Running compiled programs
Program flags
A Haskell program compiled with hbc automatically decodes a number of flags:
- -C
Produce a ``core'' file when a signal occurs.
- -f
Prints a description of the flags; the program is not executed.
- -Hsize
Set maximum heap size. Default is 8M.
- -hsize
Set minimum heap size. Default is 500k.
- -Asize
Set pointer stack size. Default is 100k.
- -Vsize
SPARC only! Set return stack size. Default is 50000.
- -T
Enter the runtime tracer. This only works if some of the files
were compiled with the ``-T'' flag. If this flag is used twice
a trace is produced without any user interaction.
- -gc-gen
Use a generational garbage collector.
- -gc-slide
Use an in-place compacting garbage collector.
- -X
Debug mode (gives some additional messages).
- -
Marks the end of decoded arguments.
If the runtime system was compiled with dumping enabled there are some
additional flags:
- -d
Print a stack dump on error.
- -G
Print a stack dump before and after each garbage collection.
- -Kaddr
When GC reaches stack location addr the routine debstop is called.
- -Mn
The maximum number of dumped nodes is set to n.
- -tn
The depth of dump is set to n.
If the runtime system was compiled with GC statistics enabled there
are some additional flags:
- -B
Sound the bell at the start of garbage collection.
- -Sfile
Produce a garbage collection statistics file. If no file name is given
it is written in ``STAT.program''. If the file name is ``stderr'' it is written
on standard error.
The file ``STAT.program'' (when produced)

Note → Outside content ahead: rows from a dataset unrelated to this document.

Relaxed surfaces of ZnIr2Be2 (P4/mbm)

Miller indices refer to the conventional cell with roughly a = 6.2 Å, c = 2.9 Å. A slab's termination, or an adsorbate's site, needn't be the most stable one. Unless it was free, the lattice is the bulk crystal's, which may come from another functional.

A (210) slab (24 Be, 24 Ir and 12 Zn atoms), relaxed in RPBE with the first 35 atoms held:
60
Lattice="2.9187 0 0 0 28.3874 0 0 0 22.8362" pbc="T T F"
Zn 0 27.312 6.005
Be 0 24.272 6.219
Be 0 6.75 6.303
Be 0 20.952 6.27
Be 0 10.248 6.441
Ir 1.459 8.497 6.955
Ir 1.459 22.655 6.962
Zn 0 17.23 7.123
Zn 0 2.921 7.193
Ir 1.459 5.284 7.347
Ir 1.459 19.521 7.342
Ir 1.459 0.593 7.406
Ir 1.459 14.987 7.475
Ir 1.459 25.581 7.469
Ir 1.459 11.358 7.889
Be 0 13.238 8.095
Be 0 23.873 8.4
Be 0 27.344 8.389
Be 0 9.569 8.471
Zn 0 7.097 8.749
Zn 0 21.291 8.749
Be 0 1.078 9.108
Be 0 4.617 9.09
Be 0 15.271 9.108
Be 0 18.811 9.09
Ir 1.459 2.853 9.7
Ir 1.459 17.047 9.7
Ir 1.459 8.985 10.182
Zn 0 11.355 10.168
Ir 1.459 13.725 10.154
Ir 1.459 23.178 10.182
Zn 0 25.549 10.168
Ir 1.459 27.919 10.154
Ir 1.459 5.663 10.636
Ir 1.459 19.857 10.636
Be 0 7.413 11.158
Be 0 21.599 11.233
Be 0 3.888 11.27
Be 0 18.082 11.268
Zn 0 1.43 11.52
Zn 0 15.639 11.538
Be 0 13.128 11.848
Be 0 23.74 11.944
Be 0 27.202 11.922
Be 0 9.442 12.245
Ir 1.459 11.335 12.438
Ir 1.459 7.67 12.815
Ir 1.459 22.106 12.929
Ir 1.459 25.506 12.871
Ir 1.459 3.161 12.995
Ir 1.459 17.418 13.002
Zn 0 5.45 13.235
Zn 0 19.779 13.157
Ir 1.459 0.048 13.324
Ir 1.459 14.206 13.339
Be 0 12.459 13.876
Be 0 1.724 14.05
Be 0 15.936 14.013
Be 0 26.835 14.102
Zn 0 23.772 14.331

A (210) slab with C added as an adsorbate (48 Be, 1 C, 48 Ir and 24 Zn atoms), relaxed in RPBE with the first 70 atoms held:
121
Lattice="5.8374 0 0 0 28.3874 0 0 0 22.8362" pbc="T T F"
Zn 0 27.312 6.005
Zn 2.919 27.312 6.005
Be 0 24.272 6.219
Be 2.919 24.272 6.219
Be 0 6.75 6.303
Be 2.919 6.75 6.303
Be 0 20.952 6.27
Be 2.919 20.952 6.27
Be 0 10.248 6.441
Be 2.919 10.248 6.441
Ir 1.459 8.497 6.955
Ir 4.378 8.497 6.955
Ir 1.459 22.655 6.962
Ir 4.378 22.655 6.962
Zn 0 17.23 7.123
Zn 2.919 17.23 7.123
Zn 0 2.921 7.193
Zn 2.919 2.921 7.193
Ir 1.459 5.284 7.347
Ir 4.378 5.284 7.347
Ir 1.459 19.521 7.342
Ir 4.378 19.521 7.342
Ir 1.459 0.593 7.406
Ir 4.378 0.593 7.406
Ir 1.459 14.987 7.475
Ir 4.378 14.987 7.475
Ir 1.459 25.581 7.469
Ir 4.378 25.581 7.469
Ir 1.459 11.358 7.889
Ir 4.378 11.358 7.889
Be 0 13.238 8.095
Be 2.919 13.238 8.095
Be 0 23.873 8.4
Be 2.919 23.873 8.4
Be 0 27.344 8.389
Be 2.919 27.344 8.389
Be 0 9.569 8.471
Be 2.919 9.569 8.471
Zn 0 7.097 8.749
Zn 2.919 7.097 8.749
Zn 0 21.291 8.749
Zn 2.919 21.291 8.749
Be 0 1.078 9.108
Be 2.919 1.078 9.108
Be 0 4.617 9.09
Be 2.919 4.617 9.09
Be 0 15.271 9.108
Be 2.919 15.271 9.108
Be 0 18.811 9.09
Be 2.919 18.811 9.09
Ir 1.459 2.853 9.7
Ir 4.378 2.853 9.7
Ir 1.459 17.047 9.7
Ir 4.378 17.047 9.7
Ir 1.459 8.985 10.182
Ir 4.378 8.985 10.182
Zn 0 11.355 10.168
Zn 2.919 11.355 10.168
Ir 1.459 13.725 10.154
Ir 4.378 13.725 10.154
Ir 1.459 23.178 10.182
Ir 4.378 23.178 10.182
Zn 0 25.549 10.168
Zn 2.919 25.549 10.168
Ir 1.459 27.919 10.154
Ir 4.378 27.919 10.154
Ir 1.459 5.663 10.636
Ir 4.378 5.663 10.636
Ir 1.459 19.857 10.636
Ir 4.378 19.857 10.636
Be 0.01 7.416 11.165
Be 2.909 7.416 11.165
Be 2.919 18.112 11.249
Be 5.837 18.112 11.249
Be 0.001 21.609 11.243
Be 2.918 21.609 11.243
Be 2.921 3.893 11.265
Be 5.835 3.893 11.265
Zn 0 1.426 11.511
Zn 2.918 1.426 11.511
Zn 0.004 15.687 11.516
Zn 2.915 15.687 11.516
Be 0.014 13.203 11.878
Be 2.904 13.203 11.878
Be 0.001 23.761 11.946
Be 2.917 23.761 11.946
Be 2.92 27.2 11.924
Be 5.836 27.2 11.924
Be 3.083 9.532 12.178
Be 5.673 9.532 12.178
Ir 4.378 11.536 12.548
Ir 4.378 7.594 12.82
Ir 1.459 11.394 12.813
Ir 1.459 7.802 12.876
Ir 1.459 22.141 12.938
Ir 4.378 22.141 12.936
Ir 1.459 25.52 12.886
Ir 4.378 25.52 12.882
Ir 4.378 3.147 12.98
Ir 1.459 3.154 12.982
Ir 1.459 17.502 12.976
Ir 4.378 17.489 12.972
Zn 0.022 5.435 13.241
Zn 2.897 5.435 13.241
Zn 2.92 19.83 13.176
Zn 5.836 19.83 13.176
Ir 1.459 0.064 13.319
Ir 4.378 0.064 13.324
Ir 1.459 14.377 13.334
C 1.459 9.591 13.369
Ir 4.378 14.407 13.352
Be 2.956 12.727 14.002
Be 5.8 12.727 14.002
Be 0.004 1.732 14.064
Be 2.914 1.732 14.064
Be 0.01 16.085 14.061
Be 2.909 16.085 14.061
Be 0 26.853 14.111
Be 2.919 26.853 14.111
Zn 0 23.798 14.348
Zn 2.918 23.798 14.348

A (210) slab with C added as an adsorbate (48 Be, 1 C, 48 Ir and 24 Zn atoms), relaxed in RPBE with the first 70 atoms held:
121
Lattice="5.8374 0 0 0 28.3874 0 0 0 22.8362" pbc="T T F"
Zn 0 27.312 6.005
Zn 2.919 27.312 6.005
Be 0 24.272 6.219
Be 2.919 24.272 6.219
Be 0 6.75 6.303
Be 2.919 6.75 6.303
Be 0 20.952 6.27
Be 2.919 20.952 6.27
Be 0 10.248 6.441
Be 2.919 10.248 6.441
Ir 1.459 8.497 6.955
Ir 4.378 8.497 6.955
Ir 1.459 22.655 6.962
Ir 4.378 22.655 6.962
Zn 0 17.23 7.123
Zn 2.919 17.23 7.123
Zn 0 2.921 7.193
Zn 2.919 2.921 7.193
Ir 1.459 5.284 7.347
Ir 4.378 5.284 7.347
Ir 1.459 19.521 7.342
Ir 4.378 19.521 7.342
Ir 1.459 0.593 7.406
Ir 4.378 0.593 7.406
Ir 1.459 14.987 7.475
Ir 4.378 14.987 7.475
Ir 1.459 25.581 7.469
Ir 4.378 25.581 7.469
Ir 1.459 11.358 7.889
Ir 4.378 11.358 7.889
Be 0 13.238 8.095
Be 2.919 13.238 8.095
Be 0 23.873 8.4
Be 2.919 23.873 8.4
Be 0 27.344 8.389
Be 2.919 27.344 8.389
Be 0 9.569 8.471
Be 2.919 9.569 8.471
Zn 0 7.097 8.749
Zn 2.919 7.097 8.749
Zn 0 21.291 8.749
Zn 2.919 21.291 8.749
Be 0 1.078 9.108
Be 2.919 1.078 9.108
Be 0 4.617 9.09
Be 2.919 4.617 9.09
Be 0 15.271 9.108
Be 2.919 15.271 9.108
Be 0 18.811 9.09
Be 2.919 18.811 9.09
Ir 1.459 2.853 9.7
Ir 4.378 2.853 9.7
Ir 1.459 17.047 9.7
Ir 4.378 17.047 9.7
Ir 1.459 8.985 10.182
Ir 4.378 8.985 10.182
Zn 0 11.355 10.168
Zn 2.919 11.355 10.168
Ir 1.459 13.725 10.154
Ir 4.378 13.725 10.154
Ir 1.459 23.178 10.182
Ir 4.378 23.178 10.182
Zn 0 25.549 10.168
Zn 2.919 25.549 10.168
Ir 1.459 27.919 10.154
Ir 4.378 27.919 10.154
Ir 1.459 5.663 10.636
Ir 4.378 5.663 10.636
Ir 1.459 19.857 10.636
Ir 4.378 19.857 10.636
Be 0 7.411 11.143
Be 2.919 7.414 11.069
Be 0 21.602 11.238
Be 2.919 21.602 11.238
Be 0 3.856 11.256
Be 2.919 3.876 11.264
Be 0 18.09 11.269
Be 2.919 18.09 11.268
Zn 0 1.407 11.511
Zn 2.919 1.407 11.508
Zn 0 15.654 11.54
Zn 2.919 15.654 11.54
Be 0 13.181 11.854
Be 2.919 13.187 11.853
Be 0 23.743 11.948
Be 2.919 23.743 11.948
Be 0 27.178 11.924
Be 2.919 27.179 11.924
Be 0 9.533 12.181
Be 2.919 9.477 12.271
Ir 1.465 11.413 12.412
Ir 4.373 11.413 12.412
Ir 1.435 7.656 12.926
Ir 4.402 7.656 12.927
Ir 1.459 22.113 12.932
Ir 4.378 22.113 12.932
Ir 1.459 25.494 12.888
Ir 4.378 25.494 12.888
Ir 1.466 3.113 12.984
Ir 4.371 3.113 12.984
Ir 1.46 17.435 13.004
Ir 4.377 17.435 13.004
Zn 0 5.328 13.18
Zn 2.919 5.408 13.22
Zn 0 19.792 13.169
Zn 2.919 19.793 13.168
Ir 1.459 0.035 13.319
Ir 4.378 0.035 13.319
Ir 1.458 14.256 13.362
Ir 4.379 14.256 13.362
Be 0 12.499 13.878
Be 2.919 12.506 13.884
Be 0 15.978 14.045
Be 2.919 15.975 14.045
Be 0 1.7 14.067
Be 2.919 1.694 14.075
C 0 7.942 14.095
Be 0 26.829 14.113
Be 2.919 26.828 14.112
Zn 0 23.764 14.347
Zn 2.919 23.764 14.348

A (210) slab (48 Be, 48 Ir and 24 Zn atoms), relaxed in RPBE with the first 70 atoms held:
120
Lattice="5.8374 0 0 0 28.3874 0 0 0 22.8362" pbc="T T F"
Zn 0 27.312 6.005
Zn 2.919 27.312 6.005
Be 0 24.272 6.219
Be 2.919 24.272 6.219
Be 0 6.75 6.303
Be 2.919 6.75 6.303
Be 0 20.952 6.27
Be 2.919 20.952 6.27
Be 0 10.248 6.441
Be 2.919 10.248 6.441
Ir 1.459 8.497 6.955
Ir 4.378 8.497 6.955
Ir 1.459 22.655 6.962
Ir 4.378 22.655 6.962
Zn 0 17.23 7.123
Zn 2.919 17.23 7.123
Zn 0 2.921 7.193
Zn 2.919 2.921 7.193
Ir 1.459 5.284 7.347
Ir 4.378 5.284 7.347
Ir 1.459 19.521 7.342
Ir 4.378 19.521 7.342
Ir 1.459 0.593 7.406
Ir 4.378 0.593 7.406
Ir 1.459 14.987 7.475
Ir 4.378 14.987 7.475
Ir 1.459 25.581 7.469
Ir 4.378 25.581 7.469
Ir 1.459 11.358 7.889
Ir 4.378 11.358 7.889
Be 0 13.238 8.095
Be 2.919 13.238 8.095
Be 0 23.873 8.4
Be 2.919 23.873 8.4
Be 0 27.344 8.389
Be 2.919 27.344 8.389
Be 0 9.569 8.471
Be 2.919 9.569 8.471
Zn 0 7.097 8.749
Zn 2.919 7.097 8.749
Zn 0 21.291 8.749
Zn 2.919 21.291 8.749
Be 0 1.078 9.108
Be 2.919 1.078 9.108
Be 0 4.617 9.09
Be 2.919 4.617 9.09
Be 0 15.271 9.108
Be 2.919 15.271 9.108
Be 0 18.811 9.09
Be 2.919 18.811 9.09
Ir 1.459 2.853 9.7
Ir 4.378 2.853 9.7
Ir 1.459 17.047 9.7
Ir 4.378 17.047 9.7
Ir 1.459 8.985 10.182
Ir 4.378 8.985 10.182
Zn 0 11.355 10.168
Zn 2.919 11.355 10.168
Ir 1.459 13.725 10.154
Ir 4.378 13.725 10.154
Ir 1.459 23.178 10.182
Ir 4.378 23.178 10.182
Zn 0 25.549 10.168
Zn 2.919 25.549 10.168
Ir 1.459 27.919 10.154
Ir 4.378 27.919 10.154
Ir 1.459 5.663 10.636
Ir 4.378 5.663 10.636
Ir 1.459 19.857 10.636
Ir 4.378 19.857 10.636
Be 0 7.415 11.162
Be 2.919 7.415 11.162
Be 0 21.602 11.239
Be 2.918 21.602 11.239
Be -0.001 3.89 11.27
Be 2.919 3.89 11.27
Be 0 18.086 11.268
Be 2.919 18.086 11.268
Zn 0 1.429 11.515
Zn 2.919 1.429 11.515
Zn 0.001 15.634 11.534
Zn 2.918 15.634 11.534
Be 0 13.119 11.848
Be 2.919 13.119 11.848
Be 0 23.744 11.946
Be 2.919 23.744 11.946
Be 0 27.194 11.921
Be 2.919 27.194 11.921
Be 0 9.446 12.23
Be 2.918 9.446 12.23
Ir 4.378 11.339 12.448
Ir 1.459 11.338 12.451
Ir 1.459 7.678 12.814
Ir 4.378 7.679 12.814
Ir 1.459 22.111 12.934
Ir 4.378 22.111 12.934
Ir 1.459 25.506 12.877
Ir 4.378 25.507 12.878
Ir 1.459 3.156 12.988
Ir 4.378 3.154 12.988
Ir 1.459 17.412 12.995
Ir 4.378 17.412 12.995
Zn -0.001 5.453 13.235
Zn 2.919 5.453 13.235
Zn 0 19.782 13.162
Zn 2.919 19.782 13.162
Ir 1.459 0.052 13.318
Ir 4.378 0.053 13.319
Ir 1.459 14.213 13.339
Ir 4.378 14.213 13.338
Be 0 12.464 13.883
Be 2.919 12.464 13.883
Be 0 15.938 14.022
Be 2.919 15.938 14.022
Be 0.001 1.724 14.056
Be 2.918 1.724 14.056
Be 0 26.84 14.105
Be 2.919 26.84 14.105
Zn 0 23.775 14.338
Zn 2.919 23.775 14.338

will contain various (selfexplanatory?) statistics.
Heap profiling (Authors: Colin Runciman and David Wakeling)
If the program has been compiled with the heap profiling turned of (the -ph flag
to the compiler) it decodes the following flags:
- -ifloat
set the sampling interval of the heap profiler to float seconds.

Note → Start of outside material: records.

Relaxed point defects in AgGaTeS (Cc)

Each is one defect in a periodic cell, named by the atoms that it adds and removes. Nearby atoms may have rearranged, and its site needn't be the most stable one. Unless it was free, the lattice is the bulk crystal's, which may come from another functional.

Si in place of one S atom (Ag12Ga12S11SiTe12, charge -2), relaxed in r2SCAN+rVV10:
48
Lattice="4.0274 8.545 -5.5661 -4.0274 8.545 5.5661 8.7504 -4.2725 5.5772" pbc="T T T"
Te 4.417 7.492 -4.253
Ga 2.524 11.913 -2.853
Ga 6.558 7.604 -2.766
S 2.195 5.283 -1.48
Te 6.61 5.374 -1.407
Te 2.316 9.712 -1.353
S 2.124 13.693 -1.32
S 6.461 9.31 -1.216
Ga 8.801 5.279 0.033
Ag 4.219 5.554 -0.001
Ga 4.493 9.417 -0.005
Ga 0.469 5.066 0.114
Ga 0.329 13.775 0.068
Te 0.35 7.437 1.349
Te 4.598 11.654 1.334
Si 0.389 3.131 1.39
Te 4.609 3.171 1.433
S 8.662 3.42 1.401
S 0.152 11.925 1.433
Te 8.866 7.4 1.498
S 4.34 7.632 1.458
Ag 10.79 3.135 2.749
Ga 6.817 3.319 2.803
Ag -2.014 7.186 2.786
Ag 6.438 7.241 2.79
Ga 2.467 7.596 2.82
Ag 2.256 11.488 2.802
Ga 6.749 11.831 2.783
Ga -1.675 11.935 2.831
Ag 6.519 -1.177 2.861
Ag 2.247 2.811 2.881
Te -1.644 9.678 4.112
S 6.546 13.693 4.114
Te 6.964 1.189 4.244
S 6.592 5.164 4.217
Te 2.602 5.362 4.176
Te 6.873 9.662 4.206
S 2.369 9.421 4.252
Ag 8.578 -2.907 5.45
Ga 4.757 5.242 5.625
Ag 0.208 5.611 5.553
Ag 8.667 5.58 5.584
Ga 0.486 9.524 5.599
Ag 4.475 9.864 5.581
Ag 4.595 1.254 5.651
S 4.612 3.399 7.027
Te 4.878 7.453 6.989
S 0.38 7.685 7.011

Si in place of one S atom (Ag12Ga12S11SiTe12), relaxed in r2SCAN+rVV10:
48
Lattice="4.0274 8.545 -5.5661 -4.0274 8.545 5.5661 8.7504 -4.2725 5.5772" pbc="T T T"
Te 4.393 7.404 -4.102
Ga 2.434 11.953 -2.761
Ga 6.601 7.589 -2.728
S 2.155 5.248 -1.521
Te 6.669 5.366 -1.385
Te 2.355 9.738 -1.298
S 2.122 13.761 -1.314
S 6.475 9.344 -1.229
Ga 0.319 5.083 -0.103
Ag 4.213 5.573 -0.079
Ag 0.165 1.225 0.027
Ga 0.285 13.768 0.039
Ga 8.834 5.28 0.073
Ga 4.55 9.473 0.056
Te 4.61 3.171 1.349
Te 0.309 7.362 1.297
S 8.644 3.403 1.406
S 4.354 7.616 1.421
Te 4.644 11.708 1.418
S 0.157 11.924 1.413
Si 0.373 3.314 1.464
Te 8.874 7.415 1.529
Ga 2.466 7.548 2.741
Ga -1.721 11.936 2.727
Ag 6.479 -1.286 2.836
Ag 2.269 2.789 2.836
Ag 10.707 3.17 2.814
Ga 6.794 3.336 2.778
Ag -2.011 7.252 2.782
Ag 6.408 7.257 2.818
Ag 2.25 11.482 2.806
Ga 6.81 11.932 2.868
Te 2.533 5.307 4.116
Te -1.604 9.7 4.092
Te 6.836 1.152 4.157
S 6.594 5.155 4.207
S 2.379 9.363 4.183
Te 6.859 9.696 4.194
S 6.709 13.768 4.31
Ga 4.735 5.196 5.57
Ag 0.198 5.592 5.591
Ag 8.668 5.564 5.581
Ga 0.554 9.488 5.58
Ag 4.458 9.864 5.56
Ag 4.555 1.271 5.703
Te 4.808 7.421 6.927
S 4.617 3.416 7.033
S 0.378 7.668 6.993

Si in place of one S atom (Ag12Ga12S11SiTe12, charge +2), loosely relaxed in r2SCAN+rVV10:
48
Lattice="4.0274 8.545 -5.5661 -4.0274 8.545 5.5661 8.7504 -4.2725 5.5772" pbc="T T T"
Te 4.366 7.448 -4.035
Ga 6.588 7.696 -2.66
Ga 2.78 11.84 -2.166
S 2.192 5.183 -1.484
S 6.349 9.559 -1.312
Te 6.722 5.544 -1.22
Te 2.307 9.525 -1.127
S 2.271 13.807 -1.122
Ga 0.278 5.24 -0.264
Ag 0.125 1.126 -0.11
Ga 8.985 5.27 0.026
Ag 4.232 5.445 0.029
Ga 0.358 13.764 0.146
Ga 4.573 9.418 0.176
Si -0.394 3.244 1.034
Te 9.694 7.517 1.35
S 8.613 3.442 1.354
Te 0.296 7.295 1.376
Te 4.339 3.142 1.525
S 4.373 7.546 1.471
Te 4.604 11.65 1.517
S 0.212 11.925 1.507
Ga 6.69 3.438 2.654
Ga 6.88 11.839 2.74
Ga -1.745 11.877 2.71
Ag 1.406 3.022 2.81
Ag 10.646 3.035 2.754
Ga 2.487 7.576 2.831
Ag 6.329 7.301 2.964
Ag 2.257 11.63 3.004
Te 6.836 1.195 3.929
Te 2.57 5.301 4.127
Te 7.043 9.641 4.125
Te -1.589 9.662 4.095
S 6.691 5.176 4.165
S 2.382 9.412 4.25
Ag 4.523 1.28 5.442
Ga 4.806 5.195 5.521
Ag 4.608 9.9 5.456
Ga 0.541 9.535 5.636
Ag 8.629 5.547 5.74
Ag 0.394 5.596 5.785
S 4.682 3.351 6.915
Te 4.845 7.435 6.856
S 0.342 7.726 7.055
Ag 2.494 7.205 8.294
Ag 6.683 2.91 8.395
S 2.711 5.129 9.705

Si in place of one S atom (Ag12Ga12S11SiTe12, charge -1, atomic moments summing to 0.5 μB), relaxed in r2SCAN+rVV10:
48
Lattice="4.0274 8.545 -5.5661 -4.0274 8.545 5.5661 8.7504 -4.2725 5.5772" pbc="T T T"
Te 4.409 7.445 -4.183
Ga 2.463 11.917 -2.81
Ga 6.578 7.59 -2.742
S 2.174 5.269 -1.499
Te 6.627 5.361 -1.4
Te 2.332 9.715 -1.326
S 2.125 13.72 -1.33
S 6.465 9.318 -1.217
Ga 0.384 5.09 -0.001
Ga 8.808 5.275 0.044
Ag 4.21 5.565 -0.029
Ga 4.518 9.446 0.028
Ga 0.308 13.776 0.037
Te 0.336 7.397 1.329
Si 0.381 3.238 1.439
Te 4.614 3.175 1.4
S 8.648 3.409 1.4
S 4.346 7.626 1.447
Te 4.62 11.688 1.372
S 0.153 11.937 1.416
Te 8.866 7.4 1.504
Ag 6.496 -1.224 2.837
Ag 10.752 3.144 2.764
Ga 6.81 3.332 2.799
Ag -2.009 7.218 2.781
Ag 6.427 7.248 2.81
Ga 2.465 7.567 2.789
Ag 2.249 11.478 2.797
Ga -1.697 11.94 2.777
Ga 6.78 11.894 2.825
Ag 2.271 2.785 2.865
Te -1.613 9.691 4.095
Te 6.89 1.169 4.204
S 6.602 5.161 4.222
Te 2.57 5.335 4.157
S 2.37 9.394 4.218
Te 6.863 9.687 4.195
S 6.633 13.738 4.218
Ag 8.789 -2.981 5.516
Ga 4.746 5.217 5.595
Ag 0.196 5.606 5.569
Ag 8.679 5.568 5.6
Ga 0.522 9.513 5.597
Ag 4.461 9.86 5.569
Ag 4.566 1.264 5.684
S 4.616 3.409 7.031
Te 4.844 7.433 6.956
S 0.373 7.678 7.001

Si in place of one S atom (Ag12Ga12S11SiTe12, charge +1, atomic moments summing to 0.6 μB), loosely relaxed in r2SCAN+rVV10:
48
Lattice="4.0274 8.545 -5.5661 -4.0274 8.545 5.5661 8.7504 -4.2725 5.5772" pbc="T T T"
Te 4.359 7.415 -4.043
Ga 6.575 7.679 -2.685
Ga 2.832 11.861 -2.202
S 2.143 5.215 -1.464
S 6.352 9.53 -1.308
Te 6.726 5.551 -1.214
Te 2.303 9.578 -1.141
S 2.277 13.793 -1.12
Ga 0.24 5.233 -0.185
Ag 0.133 1.127 -0.058
Ga 8.998 5.282 0.028
Ag 4.206 5.472 -0.011
Ga 4.553 9.411 0.158
Ga 0.368 13.748 0.151
Si -0.396 3.232 1.031
S 8.614 3.44 1.337
Te 9.673 7.516 1.343
Te 0.294 7.333 1.386
Te 4.349 3.157 1.483
S 4.364 7.553 1.473
Te 4.604 11.64 1.514
S 0.204 11.921 1.522
Ga 6.693 3.429 2.644
Ga 6.874 11.837 2.745
Ag 1.458 2.982 2.787
Ag 10.631 3.075 2.767
Ga 2.474 7.578 2.835
Ga -1.729 11.89 2.777
Ag 6.327 7.307 2.96
Ag 2.255 11.65 3.011
Te 6.848 1.208 3.927
Te 2.582 5.308 4.134
Te -1.595 9.633 4.081
Te 7.052 9.637 4.125
S 6.683 5.177 4.151
S 2.387 9.418 4.25
Ag 4.534 1.276 5.426
Ga 4.812 5.195 5.528
Ag 4.615 9.879 5.462
Ga 0.529 9.536 5.618
Ag 8.616 5.568 5.73
Ag 0.4 5.594 5.79
S 4.675 3.344 6.912
Te 4.869 7.425 6.881
S 0.347 7.734 7.056
Ag 2.5 7.198 8.295
Ag 6.673 2.857 8.375
S 2.724 5.118 9.705

Cr in place of one Ga atom (Ag12CrGa11S12Te12, charge +3, atomic moments summing to 3.3 μB), loosely relaxed in r2SCAN+rVV10:
48
Lattice="4.0274 8.545 -5.5661 -4.0274 8.545 5.5661 8.7504 -4.2725 5.5772" pbc="T T T"
Te 4.358 7.449 -4.134
Ga 6.585 7.599 -2.762
Cr 2.418 11.921 -2.71
Te 6.651 5.377 -1.356
S 6.451 9.422 -1.352
Te 2.362 9.672 -1.425
S 2.172 5.146 -1.343
S 2.099 13.695 -1.34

Normally the profiler runs with an exponentially increasing profiling
interval.
- -g[{g,...}]
Give profiling information by module group.

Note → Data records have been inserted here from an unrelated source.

Si -9.589 5.757 9.759
O -10.56 1.694 10.328
O -0.615 1.91 10.383
O -8.134 6.029 10.434
O -5.543 1.827 10.461
O -13.072 6.063 10.488
O -3.117 6.085 10.458
O -3.047 1.029 10.808
O -8.038 1.141 10.942
O -13.062 1.204 10.948
O -5.604 5.308 10.861
O -0.61 5.371 10.947
O -10.581 5.279 10.955
Si -9.539 1.323 11.506
Si -4.471 1.254 11.524
Si -7.06 5.505 11.523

When the graph is sampled the space occupied by each node (in bytes) is
charged to the particular group of modules that produced the node. In
some cases, only certain groups of modules may be of interest, and
these groups can be named in an optional restriction set following the
-g flag.
- -m[{m,...}]
Give profiling information by module. Similar to the -g flag.
In this case though, the space occupied by each node is charged to the
module that produced the node. Once again, only certain modules may be
of interest, and those can be named in a restriction set.
- -p[{p,...}]
Give profiling information by producer.
In this case, the space occupied by each node is charged to the
function that produced the node.
- -c[{c,...}]
Give profiling information by construction.
As for the -p flag. In this case the space occupied by each node is charged to the
construction that it represents, with the function component being used
for closures.
- -t[{t,...}]
Give profiling information by type.
In this case, the space occupied by each node is charged to the
type of the node.
Two or more of the -g, -m, -p, and -c
flags may be used together. In this case, the first flag specifies what
kind of profile is to be produced, and the remainder are used to specify
restrictions.
During reduction the graph is periodically sampled and the samples
are written to a file whose name is that of the program, extended
with a ``.hp'' suffix. This file can be converted to a PostScript
file by the hp2ps program.
A notable feature is that there is absolutely no concept of scope.
Profiles do not distinguish between nested functions with the same
name, or between functions in different modules with the same name.
The only way to make such distinctions is to copy and rename function
bodies. Some names get lost during compilation, and obscure
identifiers appear in their place. This happens most often in programs
that make heavy use of higher-order functions; my apologies.
Examples:
Running the program ``a.out -p'' gives a producer profile.
``a.out -p -c{(.)}'' gives a producer profile, in which the only producers of interest are those
of ``(.)'' nodes.
``a.out -c -m{lex,parse,typecheck}'' gives a construction profile,
but only for constructions produced by the modules ``lex'', ``parse'' and ``typecheck''.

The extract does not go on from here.